→ TASK: Among the lines below, copy each one in which "polycrystalline" appears.

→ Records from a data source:

-=-=-

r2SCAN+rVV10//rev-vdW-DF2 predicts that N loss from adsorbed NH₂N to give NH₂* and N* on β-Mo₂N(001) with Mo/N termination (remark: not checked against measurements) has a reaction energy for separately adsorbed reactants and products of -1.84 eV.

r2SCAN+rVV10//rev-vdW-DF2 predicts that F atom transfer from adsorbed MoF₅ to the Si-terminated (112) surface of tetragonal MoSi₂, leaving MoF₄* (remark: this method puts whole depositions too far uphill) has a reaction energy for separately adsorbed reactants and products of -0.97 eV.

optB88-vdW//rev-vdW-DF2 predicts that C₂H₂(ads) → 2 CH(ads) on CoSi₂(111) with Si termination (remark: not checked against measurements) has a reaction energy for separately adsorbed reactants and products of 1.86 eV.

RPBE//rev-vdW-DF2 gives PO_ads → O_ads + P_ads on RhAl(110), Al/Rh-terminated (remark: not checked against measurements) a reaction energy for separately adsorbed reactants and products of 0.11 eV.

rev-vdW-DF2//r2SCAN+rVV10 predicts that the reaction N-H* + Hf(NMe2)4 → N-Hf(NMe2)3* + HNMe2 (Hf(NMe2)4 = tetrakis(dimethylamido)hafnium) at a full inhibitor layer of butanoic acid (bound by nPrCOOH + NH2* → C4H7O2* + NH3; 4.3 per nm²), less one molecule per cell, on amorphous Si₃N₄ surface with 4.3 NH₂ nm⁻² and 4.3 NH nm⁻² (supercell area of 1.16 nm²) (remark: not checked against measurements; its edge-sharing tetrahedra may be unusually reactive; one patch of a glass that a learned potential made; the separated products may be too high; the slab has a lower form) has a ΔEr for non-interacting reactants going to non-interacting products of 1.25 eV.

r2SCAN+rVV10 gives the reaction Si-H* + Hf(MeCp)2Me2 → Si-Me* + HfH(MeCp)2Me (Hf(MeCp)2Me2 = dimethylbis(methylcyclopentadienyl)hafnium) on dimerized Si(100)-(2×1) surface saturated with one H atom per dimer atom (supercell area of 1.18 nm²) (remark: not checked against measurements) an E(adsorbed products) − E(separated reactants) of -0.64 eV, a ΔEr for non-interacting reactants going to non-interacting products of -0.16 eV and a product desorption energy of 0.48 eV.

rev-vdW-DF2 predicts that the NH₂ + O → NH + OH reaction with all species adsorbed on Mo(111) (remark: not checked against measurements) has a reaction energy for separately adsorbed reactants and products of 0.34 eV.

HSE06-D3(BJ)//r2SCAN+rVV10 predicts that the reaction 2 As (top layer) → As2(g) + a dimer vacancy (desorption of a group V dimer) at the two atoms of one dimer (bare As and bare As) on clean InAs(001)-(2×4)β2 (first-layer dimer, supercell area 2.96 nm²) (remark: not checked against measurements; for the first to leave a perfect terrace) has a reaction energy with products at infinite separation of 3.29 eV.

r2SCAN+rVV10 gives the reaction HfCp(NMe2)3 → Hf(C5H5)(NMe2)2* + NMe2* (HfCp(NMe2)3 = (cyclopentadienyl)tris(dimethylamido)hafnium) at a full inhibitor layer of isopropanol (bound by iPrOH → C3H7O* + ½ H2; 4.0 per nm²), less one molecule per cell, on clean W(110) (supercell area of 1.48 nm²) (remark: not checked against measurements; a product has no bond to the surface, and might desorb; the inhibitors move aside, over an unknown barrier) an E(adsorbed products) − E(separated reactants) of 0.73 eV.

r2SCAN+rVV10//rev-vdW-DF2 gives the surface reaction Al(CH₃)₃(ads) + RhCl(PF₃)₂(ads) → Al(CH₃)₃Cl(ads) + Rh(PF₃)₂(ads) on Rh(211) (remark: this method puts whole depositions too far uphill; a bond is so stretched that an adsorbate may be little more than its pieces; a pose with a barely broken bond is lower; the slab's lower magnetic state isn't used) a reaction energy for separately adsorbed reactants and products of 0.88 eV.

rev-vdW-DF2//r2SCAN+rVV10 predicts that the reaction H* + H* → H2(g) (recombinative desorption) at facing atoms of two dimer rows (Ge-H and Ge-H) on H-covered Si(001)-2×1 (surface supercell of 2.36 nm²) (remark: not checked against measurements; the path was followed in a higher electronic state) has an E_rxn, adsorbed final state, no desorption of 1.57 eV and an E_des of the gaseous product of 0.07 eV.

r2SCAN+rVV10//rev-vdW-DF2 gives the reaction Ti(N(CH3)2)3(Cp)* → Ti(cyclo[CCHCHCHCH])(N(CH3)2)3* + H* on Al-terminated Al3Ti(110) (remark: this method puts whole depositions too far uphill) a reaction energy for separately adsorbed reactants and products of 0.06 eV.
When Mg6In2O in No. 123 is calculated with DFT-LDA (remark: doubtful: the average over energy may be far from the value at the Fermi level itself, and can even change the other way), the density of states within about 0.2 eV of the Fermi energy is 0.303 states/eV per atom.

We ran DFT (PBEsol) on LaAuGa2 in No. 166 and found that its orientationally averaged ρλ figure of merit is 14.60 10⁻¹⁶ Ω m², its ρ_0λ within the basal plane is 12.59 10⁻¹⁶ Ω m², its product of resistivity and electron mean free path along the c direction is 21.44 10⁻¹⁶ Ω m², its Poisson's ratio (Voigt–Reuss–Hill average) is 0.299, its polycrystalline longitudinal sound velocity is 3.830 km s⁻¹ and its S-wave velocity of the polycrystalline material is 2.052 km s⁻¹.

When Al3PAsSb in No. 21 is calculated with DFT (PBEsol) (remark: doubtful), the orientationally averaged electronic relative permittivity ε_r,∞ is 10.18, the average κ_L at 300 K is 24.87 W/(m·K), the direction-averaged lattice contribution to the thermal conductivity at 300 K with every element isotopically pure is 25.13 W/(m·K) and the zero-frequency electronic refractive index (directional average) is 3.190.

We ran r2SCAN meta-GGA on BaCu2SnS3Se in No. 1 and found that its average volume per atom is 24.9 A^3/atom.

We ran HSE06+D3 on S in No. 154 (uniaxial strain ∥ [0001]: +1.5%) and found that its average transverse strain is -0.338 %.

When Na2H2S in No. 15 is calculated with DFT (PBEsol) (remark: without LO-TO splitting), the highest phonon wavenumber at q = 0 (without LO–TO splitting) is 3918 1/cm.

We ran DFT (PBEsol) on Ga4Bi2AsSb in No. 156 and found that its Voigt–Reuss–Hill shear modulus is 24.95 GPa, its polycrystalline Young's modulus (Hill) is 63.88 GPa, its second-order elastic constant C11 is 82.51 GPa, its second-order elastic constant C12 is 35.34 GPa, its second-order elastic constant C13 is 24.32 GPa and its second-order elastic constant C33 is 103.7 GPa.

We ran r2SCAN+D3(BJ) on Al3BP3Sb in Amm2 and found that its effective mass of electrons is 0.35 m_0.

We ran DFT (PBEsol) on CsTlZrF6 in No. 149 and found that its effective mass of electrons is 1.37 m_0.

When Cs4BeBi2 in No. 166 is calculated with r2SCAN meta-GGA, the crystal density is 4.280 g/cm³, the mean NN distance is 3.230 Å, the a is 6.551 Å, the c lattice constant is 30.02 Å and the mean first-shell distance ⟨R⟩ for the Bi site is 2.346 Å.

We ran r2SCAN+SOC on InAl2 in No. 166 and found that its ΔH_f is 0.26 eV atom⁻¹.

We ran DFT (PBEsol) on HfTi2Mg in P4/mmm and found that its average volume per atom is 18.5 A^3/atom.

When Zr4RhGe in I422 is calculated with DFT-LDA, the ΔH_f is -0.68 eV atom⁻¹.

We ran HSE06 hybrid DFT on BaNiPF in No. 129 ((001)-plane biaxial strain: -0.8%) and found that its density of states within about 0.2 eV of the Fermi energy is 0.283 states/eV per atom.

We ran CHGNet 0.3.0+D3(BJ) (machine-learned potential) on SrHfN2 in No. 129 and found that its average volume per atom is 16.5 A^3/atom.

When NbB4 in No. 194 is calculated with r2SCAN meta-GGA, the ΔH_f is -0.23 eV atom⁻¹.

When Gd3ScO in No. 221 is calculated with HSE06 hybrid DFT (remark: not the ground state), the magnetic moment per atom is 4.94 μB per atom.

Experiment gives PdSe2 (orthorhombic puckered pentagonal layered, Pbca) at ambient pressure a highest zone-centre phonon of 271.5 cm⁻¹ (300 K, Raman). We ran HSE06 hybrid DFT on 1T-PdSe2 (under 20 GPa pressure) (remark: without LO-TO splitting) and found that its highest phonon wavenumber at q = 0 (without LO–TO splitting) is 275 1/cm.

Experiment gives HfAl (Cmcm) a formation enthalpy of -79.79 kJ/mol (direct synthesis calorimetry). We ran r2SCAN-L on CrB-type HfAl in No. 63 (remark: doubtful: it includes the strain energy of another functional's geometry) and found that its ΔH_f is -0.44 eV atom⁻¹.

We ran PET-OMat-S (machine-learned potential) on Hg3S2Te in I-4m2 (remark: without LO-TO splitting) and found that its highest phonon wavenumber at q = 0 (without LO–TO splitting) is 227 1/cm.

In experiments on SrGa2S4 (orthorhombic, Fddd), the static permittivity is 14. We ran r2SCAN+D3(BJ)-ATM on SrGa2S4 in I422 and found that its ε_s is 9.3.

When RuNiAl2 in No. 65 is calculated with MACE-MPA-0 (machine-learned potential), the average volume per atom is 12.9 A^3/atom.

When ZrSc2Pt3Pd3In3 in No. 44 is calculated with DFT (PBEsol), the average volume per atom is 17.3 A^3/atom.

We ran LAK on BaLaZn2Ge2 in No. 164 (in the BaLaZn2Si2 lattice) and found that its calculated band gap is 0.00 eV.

-=-=-

→ FINISHED EXERCISE:
We ran DFT (PBEsol) on LaAuGa2 in No. 166 and found that its orientationally averaged ρλ figure of merit is 14.60 10⁻¹⁶ Ω m², its ρ_0λ within the basal plane is 12.59 10⁻¹⁶ Ω m², its product of resistivity and electron mean free path along the c direction is 21.44 10⁻¹⁶ Ω m², its Poisson's ratio (Voigt–Reuss–Hill average) is 0.299, its polycrystalline longitudinal sound velocity is 3.830 km s⁻¹ and its S-wave velocity of the polycrystalline material is 2.052 km s⁻¹.
We ran DFT (PBEsol) on Ga4Bi2AsSb in No. 156 and found that its Voigt–Reuss–Hill shear modulus is 24.95 GPa, its polycrystalline Young's modulus (Hill) is 63.88 GPa, its second-order elastic constant C11 is 82.51 GPa, its second-order elastic constant C12 is 35.34 GPa, its second-order elastic constant C13 is 24.32 GPa and its second-order elastic constant C33 is 103.7 GPa.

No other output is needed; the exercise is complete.